IN RE: THE SUCCESSION OF EFFIE MAE EVANS PORCHE

NO. 2016 CA 0538

Decided: February 17, 2017

BEFORE: HIGGINBOTHAM, THERIOT, AND CHUTZ, JJ. Charles G. Blaize, Jr., Spencer R. Schoonenberg, Baton Rouge, Louisiana, Counsel for Appellant Cedric Brown, as natural tutor on behalf of his minor son, Cedric Dorien Lastat Brown Kendall Plain, Baton Rouge, Louisiana, Counsel for Appellee Kelli LaToye Turner

The appellant, Cedric Brown, as natural tutor on behalf of his minor son, Cedric Dorien Lastat Brown, seeks review of a judgment modifying a prior ruling on opposing motions for summary judgment and placing certain restrictions on the use and maintenance of funds within a savings account. For the following reasons, we dismiss the appeal for want of appellate jurisdiction.

FACTS AND PROCEDURAL HISTORY

On September 9, 2014, the appellee, Kelli LaToye Turner, filed a petition for possession seeking to be recognized as the sole heir of the decedent, Effie Mae Evans Porche, who died intestate in March of 2013. Ms. Turner claimed that she was the only child of the decedent, that the succession of the decedent was relatively free of debt, that no inheritance taxes were due, that no creditors had demanded an administration, and that no administration of the succession was necessary. Ms. Turner therefore requested the trial court issue a judgment of possession placing her into possession of all of the property of the decedent, as described more fully in an attached detailed descriptive list of assets.

On September 11, 2014, based upon the petition for possession and the record of the proceeding, the trial court signed a judgment of possession dispensing of the administration of the succession and recognizing Ms. Turner as the owner of, and sending her into possession of, all of the decedent's property. In pertinent part, the trial court recognized Ms. Turner as the owner of a certain savings account with Neighbors Federal Credit Union, in the name of one Effie T. Porche, account no. 801271068-2 (“the savings account”). The savings account had a listed value of $47,081.66.

On September 25, 2014, the appellant, Mr. Brown, filed a petition to re-open and amend the judgment of possession on behalf of his minor son, Cedric Dorien Lastat Brown (“Cedric Jr.”). Mr. Brown claimed that Cedric Jr. was the decedent's nephew and that his full name was listed on the savings account as a payee and/or owner and designated beneficiary. Mr. Brown alleged that Cedric Jr. was entitled to ownership and possession of the full value of the savings account. Mr. Brown claimed that the succession should be reopened and the judgment of possession amended to reflect Cedric Jr.'s ownership and possession of the savings account.

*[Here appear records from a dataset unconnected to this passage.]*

Computed values

orthorhombic Ni2H (Pnnm, #58)
functional: r²SCAN
ratio of the second-greatest to the greatest of the three principal plasma energies: 0.92
share of sunlight that a flat surface absorbs: 33 %
transmittance of daylight through a film 10 nm thick: 27 %
plasmonic quality −ε1/ε2 at 633 nm: 0.50
reflectance at 633 nm: 62 %
contrast of the reflectance between polarisations at 633 nm: 1 points

tetragonal Si3C (P-4m2, #115)
functional: r2SCAN+rVV10
ratio of the second-greatest to the greatest of the three principal plasma energies: 1
share of sunlight that a flat surface absorbs: 70 %
transmittance of daylight through a film 10 nm thick: 63 %
plasmonic quality −ε1/ε2 at 1064 nm: 0.00
reflectance at 1064 nm: 27 %
contrast of the reflectance between polarisations at 1064 nm: 3 points

D011 NiAl3
functional: r²SCAN
ratio of the second-greatest to the greatest of the three principal plasma energies: 0.88
share of sunlight that a flat surface absorbs: 36 %
transmittance of daylight through a film 10 nm thick: 16 %
plasmonic quality −ε1/ε2 at 350 nm: 0.55
reflectance at 350 nm: 63 %
contrast of the reflectance between polarisations at 350 nm: 3 points

hexagonal Ba10Ge7O3 (P-6m2, #187)
functional: r²SCAN
ratio of the second-greatest to the greatest of the three principal plasma energies: 0.28
share of sunlight that a flat surface absorbs: 66 %
transmittance of daylight through a film 10 nm thick: 46 %
plasmonic quality −ε1/ε2 at 633 nm: 0.00
reflectance at 633 nm: 29 %
contrast of the reflectance between polarisations at 633 nm: 10 points

hexagonal AgAl (P-6m2, #187)
functional: r²SCAN
ratio of the second-greatest to the greatest of the three principal plasma energies: 0.97
share of sunlight that a flat surface absorbs: 28 %
plasmonic quality −ε1/ε2 at 1064 nm: 0.22
reflectance at 1064 nm: 69 %
contrast of the reflectance between polarisations at 1064 nm: 12 points

La3BiO4 (P4/mmm)
functional: r²SCAN
ratio of the second-greatest to the greatest of the three principal plasma energies: 0.71
share of sunlight that a flat surface absorbs: 61 %
transmittance of daylight through a film 10 nm thick: 91 %
plasmonic quality −ε1/ε2 at 633 nm: 0.00
reflectance at 633 nm: 36 %
mean ε2 of the transitions between bands from 800 to 2500 nm: 6.4

orthorhombic Cu2Ge3As2Te2 (Imm2, #44)
functional: r2SCAN+rVV10
ratio of the second-greatest to the greatest of the three principal plasma energies: 0.61
share of sunlight that a flat surface absorbs: 59 %
transmittance of daylight through a film 10 nm thick: 36 %
plasmonic quality −ε1/ε2 at 1064 nm: 0.00
reflectance at 1064 nm: 43 %
contrast of the reflectance between polarisations at 1064 nm: 7 points

tetragonal RbO2 (I4/mmm, #139)
functional: r2SCAN+rVV10
ratio of the second-greatest to the greatest of the three principal plasma energies: 0.80
share of sunlight that a flat surface absorbs: 95 %
transmittance of daylight through a film 10 nm thick: 99 %
plasmonic quality −ε1/ε2 at 633 nm: 0.00
reflectance at 633 nm: 4 %

Rh3Ga3Ge4 (Im-3m)
functional: r²SCAN
ratio of the second-greatest to the greatest of the three principal plasma energies: 1
share of sunlight that a flat surface absorbs: 45 %
transmittance of daylight through a film 10 nm thick: 31 %
plasmonic quality −ε1/ε2 at 633 nm: 0.00
reflectance at 633 nm: 46 %
contrast of the reflectance between polarisations at 633 nm: 0 points

L12 Ni3Cu
functional: r²SCAN
ratio of the second-greatest to the greatest of the three principal plasma energies: 1
share of sunlight that a flat surface absorbs: 28 %
transmittance of daylight through a film 200 nm thick: 0.00 %
plasmonic quality −ε1/ε2 at 555 nm: 0.67
reflectance at 555 nm: 64 %
contrast of the reflectance between polarisations at 555 nm: 0 points

IrTe2 (Pnnm)
functional: r²SCAN
ratio of the second-greatest to the greatest of the three principal plasma energies: 0.94
share of sunlight that a flat surface absorbs: 54 %
plasmonic quality −ε1/ε2 at 1550 nm: 0.34
reflectance at 1550 nm: 65 %
contrast of the reflectance between polarisations at 1550 nm: 20 points

orthorhombic CaSn2S4 (Cmmm, #65)
functional: r2SCAN+rVV10
ratio of the second-greatest to the greatest of the three principal plasma energies: 0.67
share of sunlight that a flat surface absorbs: 58 %
transmittance of daylight through a film 10 nm thick: 66 %
plasmonic quality −ε1/ε2 at 633 nm: 0.00
reflectance at 633 nm: 29 %
contrast of the reflectance between polarisations at 633 nm: 20 points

On March 24, 2015, Ms. Turner filed a motion for summary judgment with respect to the claims asserted by Mr. Brown. Ms. Turner claimed there were no genuine issues of material fact and that Mr. Brown could not establish the burden of proof for all elements of the asserted cause of action; that is, Ms. Turner claimed that Mr. Brown could not present evidence sufficient to establish that Cedric Jr. maintained and/or was entitled to ownership of the savings account. Mr. Brown opposed Ms. Turner's motion.

On June 19, 2015, Mr. Brown filed a motion for summary judgment arguing that he, as natural tutor on behalf of his minor son, was entitled to judgment as a matter of law. Mr. Brown specifically requested the following relief in his motion for summary judgment: 1) that the trial court render judgment declaring each and every deposit of money into the savings account constituted a donation inter vivos through manual gift in favor of Cedric Jr., and 2) that the trial court render judgment declaring that Cedric Jr., as donee of the aforementioned donations, is entitled to ownership and possession of the funds in the savings account. In support of his motion for summary judgment, Mr. Brown attached, amongst other things, copies of bank statements detailing the various deposits of money that he argued were donations made in favor of Cedric Jr.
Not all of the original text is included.